A report based on the 2021 census found that out of over 200,000 professional artists in Canada, 6,400 are Black – that’s around three per cent.
Hall says numbers do not show the bigger picture.
“[Black people] represent roughly three per cent of the population, so [the numbers] are not off,” Hall says. “The issue is that despite Black creatives making major contributions to the Canadian creative landscape and putting the country on the map in very real, global ways, we just don’t get the same kind of support. We don’t get the same funding. We don’t get the same representation.”
Earlier in her career, Hall recognized the lack of opportunities Black artists had to showcase and sell their work.
“One of the most powerful ways to support an artist’s career is to buy their work,” Hall says. “[A Black Art Fair] brings the community together for art enthusiasts, buyers and collectors to be able to support artists from our communities.”
Just like that, A Black Art Fair was born.
Conceived in 2019, A Black Art Fair underwent a five-year hiatus as the centre underwent a major renovation. The fair resumed last year in the all-new 14,000 square-foot facility located in the heart of Toronto’s historic Little Jamaica.

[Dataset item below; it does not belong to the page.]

At the r2SCAN+D3(BJ) level, Pt₃TeSSe₄ (P3m1) ((0001) in-plane biaxial strain of +1%) shows a volume of 21.1 Å³/atom. At the HSE06 level, Co2AlSi (Fm-3m) (+1.6% biaxial strain in the (110) plane) shows a density of states within about 0.2 eV of the Fermi level of 0.201 states/eV per atom, a spin polarisation near the Fermi level of 22.10 %, a largest spin moment on one atom of 0.947 μB, an energy relative to the unstrained cell of 6.500 meV/atom and a mean in-plane stress, positive in tension of 5.792 GPa. At the MACE-MPA-0 (machine-learned potential) level, BaNbNiAs₂ (I4̄m2) shows an elastic constant C44 of 33.99 GPa, a Poisson's ratio (Hill average) of 0.321, a longitudinal speed of sound in a polycrystal of 4.421 km/s, a transverse speed of sound in a polycrystal of 2.270 km/s and an elastic Debye temperature of 268.3 K. At the PBEsol level, Fr2NaGaCl3F3 (Fmm2) shows an energy of formation of -2.17 eV/atom.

This year, in its third edition, the fair brought together artists from Sudan to Scarborough, Congo to Montreal.
Among them is Chisom Chiwete, a 20-year-old artist currently studying Fine Arts in Winnipeg. Featured at A Black Art Fair, Chiwete’s self-portrait, ‘Sit like a lady,’ depicts her defiance against the mainstream media’s one-dimensional portrayal of Black women, and her struggle as she navigates her many identities as a Nigerian, a woman, and a young adult. She says collectives like the Nia Centre are crucial in the development of young artists such as herself.
“I just feel overwhelmed with gratitude. I’ve never experienced a time when so many people have connected to my work in the way that they have [at the Nia Centre],” Chiwete tells Now Toronto.
Héritier Bilaka – an Ottawa-based figurative painter of Congolese background – shares Chiwete’s sentiment. Bilaka has participated in the fair before and says the community at the centre is something special.
“I was so amazed last year and this year, too. I was amazed to see more Black artists, discover more work – exceptionally amazing work,” he tells Now Toronto. “We need more centres [like the Nia Centre] everywhere in Canada.”
In his anecdotal experience, Bilaka says larger fine arts institutions such as the National Gallery of Canada in Ottawa still have a long way to go when it comes to inclusivity and representation.
“[Black artists] need to be a part of Canada’s history,” Bilaka says. “We need to see Black vision, visually, not conceptually. Visually. To see on the wall, a Black vision.”
Hall says that’s exactly what the Nia Centre continues to work towards.
“Art is such an important part of how we understand ourselves and the world around us. So, we want to ensure that the current and future generations of artists are supported so that they may continue to create work that reflects our traditions, our stories, and our beauty.”